Local and National Interest in Principals/School Leaders Rises
Last week the application was released for the second cohort of the Delaware Leadership Project (DLP), an alternative principal pipeline aimed at training highly effective school leaders and putting them in schools that need them the most (for more on DLP see our previous post and DLP’s website).
There has been increased national attention focused on the area of principal recruiting and training. Senators Bennet (D-CO), Alexander (D-TN) and Mikulski (D-MD) introduced the bipartisan GREAT Act in June to establish alternative principal preparation programs (in addition to teacher academies). That act made its way via amendment into the ESEA reauthorization bill that passed the HELP committee on October 20. Also in that bill was an amendment proposed by Senator Franken (D-MN) that established an alternative pipeline for principal recruitment and training.
On a state and local level, almost $1.7 million of district Race to the Top plans is geared towards improving the quality of administrators and leaders. Programs like the University of Delaware’s Delaware Academy of School Leadership (DASL) aim to help current principals be more effective leaders of their schools and many districts have hired development coaches to train principals in effective administration of DPAS II, Delaware’s revamped teacher evaluation and support system to be rolled out next year. Delaware’s Vision Network also focuses primarily on training and supporting principals and school leaders in implementing nationally recognized best practices in their schools.
All this comes at a critical time. State and local leaders are realizing that in the next few years they may be a shortfall in the pool of effective and qualified principals available to replace the next wave of retiring school leaders. UD Professor Jeffrey Raffel found in a recent 2011 study that there was an increase this year in districts reporting difficulties hiring a principal (21.1% versus 15.8%). Districts reported that although there were more applicants for open positions, fewer were qualified (10% more applicants, 24.5% qualified vs. 43.3% in 2010); the ratio of qualified applicants to available positions was also halved.
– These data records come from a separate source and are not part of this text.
* Al4HfSe2O6 (space group R3m): ML-r2SCAN+rVV10 predicted energy band gap 2.4 eV
* Pd8Mg (space group I4/mmm), (301) surface: ML-r2SCAN surface energy γ 1.5 J m-2
* Rb6HgSe4 (space group P63mc), (0001) surface, from the bulk band edges: ML-r2SCAN+rVV10 ionisation energy 2.9 eV
* barium aluminum niobium oxide (Ba₂AlNbO₆) (space group Fm-3m), at 300 K: ML-r2SCAN lattice thermal conductivity without isotope scattering 9 W/m-K
* Be(0001) deposited on TaN(10−11) (ε-TaN type): ML-r2SCAN+rVV10 (remark: this method failed a lab check) work of separation 2.9 J m-2
* Sc₂Au₂Sn intermetallic (space group P4/mbm), (201) surface plane: ML-r2SCAN+rVV10 work function φ 4.0 eV
* rubidium thallium tungsten oxide (RbTl₃W₂O₈) (space group P-4): ML-r2SCAN me* 1.3 m0
* PtCoO₂/CdZnTe₂(110) stack: ML-r2SCAN with HSE06 band edges (remark: this method failed a lab check) n-type barrier height 0.9 eV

# Neural-network predictions

When TlCo$_3$O$_6$ in No. 12 is calculated with ML-r²SCAN shifted to the HSE06 gap + spin-orbit coupling, the reciprocal dispersive power is 8.4.

When Fr$_2$RbBiF$_6$ in No. 225 is calculated with ML-r²SCAN shifted to the HSE06 gap, the reciprocal dispersive power is 46.9.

# Output of a DFT surrogate for materials that may not exist (not first-principles results)

compound & space group & functional & result \\
\hline
C$_{5}$H$_{3}$N$_{3}$OS & C2/c & ML-r²SCAN & ε$_{ionic}$ 1.15 \\
Sc$_{5}$Au & P-62m & ML-r²SCAN & imaginary part of the dielectric function at 633 nm 18.2 \\
CaO$_{2}$ & I4/mmm & ML-r²SCAN & in-plane (ab) hole effective mass 2.52 m0 \\
Sb2O2(SO4) & P21212 & ML-r2SCAN+rVV10 & largest phonon band gap 218 cm⁻¹ \\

# Values estimated by a neural network for materials that may not exist

At the ML-r2SCAN+U level, CaPbFeRbO5 (P212121) shows an estimated bandgap of 1.35 eV. According to ML-DFT (r2SCAN), Sr2Ti6O11N2 (Cmcm) has an estimated bandgap of 2.09 eV. At the ML-DFT (r2SCAN) level, Ca$_4$InGe$_3$Os$_4$ (Pm) shows an estimated bandgap of 0.00 eV. According to ML-DFT (r2SCAN), Ba$_4$In$_4$Bi$_6$Pd$_6$Au$_3$ (P4/mmm) has an estimated bandgap of 0.00 eV. According to ML-DFT (r2SCAN), tantalum cobalt silicide (Ta$_5$Co$_{16}$Si$_8$) (Cmmm) has an estimated bandgap of 0.00 eV. According to ML-TASK, lithium copper fluoride (Li$_2$CuF$_6$) (Pnnm) has an estimated bandgap of 1.04 eV. At the ML-DFT (r2SCAN) level, Lu$_8$Sc$_{12}$Sb$_9$Se$_5$S$_6$ (R-3m) shows an estimated bandgap of 0.00 eV. According to ML-r2SCAN0, K$_3$Li$_3$(GaO$_3$)$_2$ (R-3c) has an estimated bandgap of 6.19 eV. At the ML-DFT (r2SCAN) level, Ca$_2$NiCu intermetallic (P2$_1$/m) shows an estimated bandgap of 0.00 eV. According to ML-DFT (r2SCAN), W$_{11}$Cr$_5$ intermetallic (Pm) has an estimated bandgap of 0.00 eV. According to ML-DFT (r2SCAN), tetragonal Ag₉Ni₂Er (P4/mmm, tetragonal) (remark: 4f levels left out) has an estimated bandgap of 0.00 eV. According to ML-TASK, barium orthosilicate (Ba$_2$SiO$_4$) (I-42d) has an estimated bandgap of 6.46 eV. At the ML-DFT (r2SCAN) level, WCuSi2 (P21/m) shows an estimated bandgap of 0.00 eV. At the ML-DFT (r2SCAN) level, CeNi$_2$Cu$_3$ intermetallic (P6/mmm) shows an estimated bandgap of 0.00 eV. At the ML-DFT (r2SCAN) level, Sr3PdAg (P21/c) shows an estimated bandgap of 0.00 eV. At the ML-DFT (r2SCAN) level, Sc$_{12}$PtSr$_6$ intermetallic (Im-3) shows an estimated bandgap of 0.00 eV. At the ML-DFT (r2SCAN) level, Hf6AuGa (Pm-3) shows an estimated bandgap of 0.00 eV. According to ML-DFT (PBEsol), GaSi$_{28}$C$_3$ (I-43m) has an estimated bandgap of 0.00 eV. At the ML-DFT (r2SCAN) level, Al$_5$Fe$_3$Cu$_5$Au intermetallic (Cmme) shows an estimated bandgap of 0.00 eV. At the ML-DFT (r2SCAN) level, Cu3NbFe8 (P-1) shows an estimated bandgap of 0.00 eV. At the ML-DFT (r2SCAN) level, indium platinum germanide (In$_2$Pt$_5$Ge$_4$) (Cmce) shows an estimated bandgap of 0.00 eV. At the ML-DFT (r2SCAN) level, Sc$_2$Ti$_2$MnNi$_2$Pt$_5$ (P-6m2) shows an estimated bandgap of 0.00 eV. According to ML-DFT (r2SCAN), iridium neodymium gold phosphide (IrNd$_{12}$Au$_3$P$_{16}$) (P-3m1) (remark: 4f levels left out) has an estimated bandgap of 0.00 eV. According to ML-DFT (r2SCAN), Cu$_2$IrGa intermetallic (F-43m) has an estimated bandgap of 0.00 eV. According to ML-r2SCAN+rVV10, TlCu$_2$Ge$_4$Te$_7$ (I-42d) has an estimated bandgap of 0.00 eV. At the ML-DFT (r2SCAN) level, strontium gallium phosphide (Sr$_7$Ga$_2$P$_2$) (Cmmm) shows an estimated bandgap of 0.00 eV. According to ML-r2SCAN+rVV10, Ba$_2$CaFeRu$_4$O$_{16}$ (P2$_1$) has an estimated bandgap of 0.19 eV. According to ML-DFT (PBEsol), Ti$_2$FePtGeSb (R3m) has an estimated bandgap of 0.00 eV. At the ML-DFT (r2SCAN) level, BaBe$_2$(AsO$_4$)$_2$ (P2) shows an estimated bandgap of 4.96 eV. At the ML-DFT (r2SCAN) level, PtPdHg intermetallic (Pnma) shows an estimated bandgap of 0.00 eV. At the ML-DFT (r2SCAN) level, La5Pt4 (C2/m) shows an estimated bandgap of 0.00 eV. According to ML-DFT (r2SCAN), MnNi$_2$Bi$_3$Nb$_2$ intermetallic (R3m) has an estimated bandgap of 0.00 eV.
Estimates, from a fitted model

Columns: ML-estimated energy gap [electron volts]; ML-estimated highest phonon frequency [cm-1]; ML-estimated volume per atom [Å³ per atom]
thallium(III) sulfide | 1.67 390 26
Sr3Ga(VO4)3 | 3.02 950 14.3
In0.95Al0.05Se | 1.34 290 28
La6Mo4Pb2O23 | 3.24 860 14.8
Tl2Cd2Se3 | 1.45 190 28
Cs0.76Ba0.24Fe2Se3 | 0.61 310 27
Ge3PO4Cl3 | 4.45 1000 22
ZnGa1.8In0.2Se4 | 2.38 260 24
CuCr0.25V0.75P2Se6 | 0.86 530 23
Na5Sb3S7 | 2.10 330 24
Zn0.95Mn0.05In2Se4 | 1.83 230 27
KCu3NaMo4O16 | 2.03 970 14.1
BeMnGeS4 | 2.86 530 19.8
Al0.13Ga0.87N | 3.64 740 11.4
NbAg3S4 | 2.44 410 25
Cu2ZnSnS3.36Se0.64 | 1.43 350 20
SrBaMgSb2 | 0.98 230 35
GaSe2 | 1.96 310 25
(NH4)2CuBr4 | 2.21 2900 14.0
Cs2AgBi0.83Sb0.17Br6 | 2.14 180 36
Cu0.02S2Sn0.98 | 2.06 340 23
Hg0.2Sn0.8Br4 | 2.59 270 36
SbIO | 2.27 520 25
Na2Ta2SiS4O16 | 4.19 1200 13.6
VN2O | 1.30 1200 11.5
Rb0.8K0.2GdTe4 | 0.93 190 35
KGePS4 | 2.79 530 26
AgCo(CN)4 | 3.99 2300 18.4
RbCd(CoO2)3 | 1.30 720 13.1
Ba3Ga8FeTe12Se4 | 1.16 270 31
Cd0.16Ga0.8Sb0.84Te0.2 | 0.77 230 29
Cs2La2Sb2Se9 | 1.62 240 32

Estimates, from a fitted model

# ML-estimated band gap E_g [electronvolts]; ML-estimated atomic volume Ω [Å^3]
Ca$_2$B$_5$ClO$_9$: 6.89, 11.24
Sn$_4$Tl$_4$Sb$_3$As$_3$S$_{22}$: 1.84, 25.5
SrNaH₃Pd: 2.18, 14.75
CeCaN$_2$: 1.95, 15.69
Zn$_2$Mn$_2$Sb$_4$O$_{19}$: 2.18, 13.40
Hg$_2$SiSe$_4$: 1.61, 25.6
HfSr$_2$S$_4$: 1.98, 25.3
Ba$_2$As$_{1.5}$Sb$_{0.5}$S$_5$: 1.97, 27.4
Ag$_3$HgY$_3$SeS$_6$: 1.93, 22.5
ZrTi2Fe4H8O14: 1.73, 9.28
Zn0.16Cd0.5Se0.84S0.5: 1.85, 22.6
Sm₂SnS₅: 1.55, 21.1
Ba$_{1.724}$H$_{2.447}$Cl$_{0.75}$I$_{0.25}$: 3.16, 22.0
Eu$_{0.92}$Ba$_{0.08}$La$_2$S$_4$: 1.75, 24.4
Au$_4$Si$_7$S$_{16}$: 2.46, 23.0
ordered AgInTe$_{1.5}$S$_{0.5}$ [C2, monoclinic]: 1.15, 30.3
Ge$_2$Tb$_2$Te$_4$Se [R-3m, rhombohedral]: 0.58, 28.3
HHoO$_2$: 5.58, 10.92
Cs$_{0.03}$Tl$_{0.97}$NaSe: 1.47, 27.9
Pr(AlS₂)₃: 2.89, 21.0
CdSbS$_{1.6}$Se$_{0.4}$Br: 2.03, 25.1
Si$_{0.13}$Ge$_{0.87}$: 0.83, 22.3
InPrBa$_2$Te$_5$: 1.36, 36.1
Ag$_3$Na$_2$Sb$_3$S$_7$: 1.87, 23.1
CsCl$_3$: 3.43, 32.5
SmLiSiS$_4$ [Ama2, orthorhombic]: 3.37, 21.3
Ag$_4$CsSbSe$_4$: 1.50, 26.7
Al0.49In0.51As: 1.54, 25.0
LiSb(PSe₃)₂: 1.74, 24.9
TeTl2Se: 0.47, 30.3
Cs0.6Li0.4Ca2Ta3O10: 4.00, 13.76
Ba3Ge(SbSe4)2: 1.11, 30.1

Luckily programs such as DLP are gaining traction and helping to fill the need. The first cohort is already in schools around the state in residencies, working with and shadowing effective principals who are their mentors. Applications for the second cohort have already begun to come in. Innovative Schools, the non-profit organization that operates the Delaware Leadership Project, predicts it will receive at least double the number of applications as they did last year. The deadline to apply is January 20.